Employer's obligation
As per section 192 of Income-tax Act, the employer is required to deduct TDS on the amount payable at the average rate of income tax. To fulfill this obligation, employers initiate the process by determining the total salary income that will be payable to an employee throughout the financial year. After evaluating the income exemptions, additional income, and eligible tax-saving investments, which an employee provides to their employer for tax deduction purposes, the tax liability of the employee should be calculated based on the applicable tax rates for the given year. Every month, 1/12 of this net tax liability, as computed above, is required to be deducted from the employee's salary.

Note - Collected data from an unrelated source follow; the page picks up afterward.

# A fitted model's guesses for real and hypothetical materials (not calculations)

When the point defect Si_{Al} in Rb3AlP2 in C2/c, #15 is calculated with ML-DFT-HSE06 (remark: further charges may be stable), the ε(0/1+) − Ev is 1.52 eV.
We ran ML-DD-RSH-CAM on dysprosium on the copper site in lisiguangite (BiCuPtS3) (remark: further charges may be stable; 4f levels left out) and found that its ε(0/1+) − Ev is 1.19 eV.
We ran ML-DFT-HSE06 on Pd on Ba's site in Ba2HfS4 in Pnma (remark: further charges may be stable) and found that its ε(0/1+) − Ev is 0.49 eV.
When Sn on Pb's site in PbS in Fm-3m is calculated with ML-r2SCAN+rVV10 with HSE06 band edges (remark: further charges may be stable), the ε(0/1+) − Ev is 0.24 eV.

Estimates, from a fitted model

For each compound: ML-estimated band gap [eV]; ML-estimated bulk modulus [GPa]; ML-estimated thermal conductivity [W/mK]; ML-estimated volume per atom [Å³ per atom]
V2Ag3Cu0.9Tl0.1Se12, 0.72 33 0.72 23.5
Pr2Sb2Cl2O7, 3.59 90 2.7 15.93
K0.7Rb0.3YTe2O6, 3.73 36 1.2 17.56
Cd3Al7Li5Ge3O22, 5.12 100 3.4 11.32
As0.9Ga0.11In0.89P0.1, 0.60 61 6.1 27.1
Zn0.95Hg0.05Te, 1.97 49 4.5 28.3
Eu1.5Bi0.5Pb2O7 (Fd-3m, no. 227), 2.09 150 2.0 14.25
Ba0.8Sr0.2Al2B2O7, 6.10 80 3.6 14.31
Cs2SnBr4.38Cl1.62, 3.27 10 0.53 34.6
SbB6, 2.88 150 48 10.14
Pb0.32Fe0.68Se, 0.49 35 1.6 22.5
FeSc3Rb3S7, 1.66 47 1.5 24.2
HfK2S4Pb (C2/c, no. 15), 1.95 35 0.9 26.3
Ca0.1Co0.9TiO3 (R-3, no. 148), 1.99 200 3.4 10.22
RbDy2Ag3S5, 2.33 56 0.74 23.2
LiAs2CuSe4, 1.23 30 1.1 22.6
Approximate values from a learned model for possibly hypothetical materials (not calculations):

| Compound | Symmetry | Theory | Birefringence Δn at long wavelengths |
|---|---|---|---|
| C13H20BrNO4 | P-1 | ML-r2SCAN+rVV10 shifted to the HSE06 gap | 0.180 |
| NaGaS2O8 | C2/m | ML-r2SCAN+U shifted to the HSE06 gap | 0.0256 |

Within ML-r2SCAN+rVV10 with HSE06 band edges, YSi2(001) (I4_1/amd) deposited on RbLuO2(0001) (R-3m) (remark: this method failed a lab check) is found to have an E_F − E_v at the interface of 0.76 eV.

Within ML-r2SCAN, Pd4SnSi3 (Pm, monoclinic) is found to have an interband imaginary permittivity ε″ at 1.25 eV of 16.4.

Within ML-r2SCAN+rVV10 shifted to the HSE06 gap, Rb2NiP2 (Cmcm, orthorhombic) is found to have an optical absorption edge at 1 μm⁻¹ (direct transitions only) of 2.15 eV.

ZrMn2GeC (Cmcm, orthorhombic) was studied in ML-r2SCAN, where its product of resistivity and mean free path equals 26.0 ×10⁻¹⁶ Ω m².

Estimates from a network trained on simulations for possibly hypothetical materials (not calculations):

[ML-r2SCAN meta-GGA] GeHgO8P2 in No. 164: mass-specific isochoric heat capacity at 298 K = 0.416 kJ/(kg K)
[ML-r2SCAN meta-GGA] gadolinium manganese aluminum sulfide (Gd3MnAlS7) in No. 173: mass-specific isochoric heat capacity at 298 K = 0.350 kJ/(kg K)
[ML-r2SCAN meta-GGA] CNY2 in No. 166: mass-specific isochoric heat capacity at 298 K = 0.403 kJ/(kg K)
[ML-r2SCAN meta-GGA] ScAu2 intermetallic in No. 139: mass-specific isochoric heat capacity at 298 K = 0.164 kJ/(kg K)
[ML-r2SCAN meta-GGA] In2O2S4Zn5 in No. 2: mass-specific isochoric heat capacity at 298 K = 0.404 kJ/(kg K)
[ML-r2SCAN meta-GGA] V5Al2C3 in R-3m: mass-specific isochoric heat capacity at 298 K = 0.535 kJ/(kg K)
[ML-r2SCAN meta-GGA] Cu2Ba2US5 in C2/m: mass-specific isochoric heat capacity at 298 K = 0.292 kJ/(kg K)
[ML-r2SCAN meta-GGA] Li2S2SeSi in No. 147: mass-specific isochoric heat capacity at 298 K = 0.690 kJ/(kg K)
[ML-r2SCAN+rVV10] PbSr(SO4)(OAg)2 in P21/m: mass-specific isochoric heat capacity at 298 K = 0.331 kJ/(kg K)
[ML-r2SCAN meta-GGA] Ag3AsF17Nb in No. 2: mass-specific isochoric heat capacity at 298 K = 0.559 kJ/(kg K)
[ML-r2SCAN+rVV10] Ag2Au7Ba3O9Ra21 in No. 136: mass-specific isochoric heat capacity at 298 K = 0.154 kJ/(kg K)
[ML-r2SCAN+U+rVV10] O16Pd3RuTe4 in No. 14: mass-specific isochoric heat capacity at 298 K = 0.386 kJ/(kg K)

The employer is also required to deposit the TDS in the Government account within the prescribed time and format as per Section 200 of the Income-tax Act.
Employers need to file quarterly statements of TDS (Form 24Q) with the Income Tax Department. These statements contain details of TDS deductions made from employees' salaries and must be filed on time. Employers are required to verify the Permanent Account Number (PAN) of their employees and ensure its correctness before filing TDS returns.
Every employer is required to furnish a certificate to the employee to the effect that tax has been deducted along with certain other particulars. Salaried employees are entitled to be issued the certificate in Form No.16.
Penalties
Where the employer has failed to deduct tax, they are liable to pay interest. Where the employer has deducted the tax at source but has failed to deposit wholly or partly, they will be treated as assessee in default and liable to pay interest.
Other obligations
Employers also have obligations to deduct and remit contributions towards the following, if applicable to the entity:
- Employee Provident Scheme (EPF): Mandatory for organization employing a minimum of 20 employees, EPF is a retirement benefits scheme managed by EPFO (Employee Provident Fund Organization).
- Labour Welfare Fund (LWF): Governed by state authorities, LWF is a statutory contribution that varies based on wages earned and employee designation. It is not applicable to all categories of employees.
- Employees State Insurance (ESI): It is a social security scheme and health insurance scheme that would protect interest of workers in contingencies such as sickness, maternity, disability, or death due to employment injury resulting in loss of wages or earning capacity. It is managed by the Employee State Insurance Corporation (ESIC). It functions according to the rules and regulations stipulated in the ESI Act, 1948. ESIC is an autonomous body and comes under the central government's Ministry of Labor and Employment.
Also, the employer needs to deduct professional tax from the employee's salary and remit the same to the state government if professional tax is applicable to the entity. Professional tax applies to various professions, trades, and employment and is levied based on the income.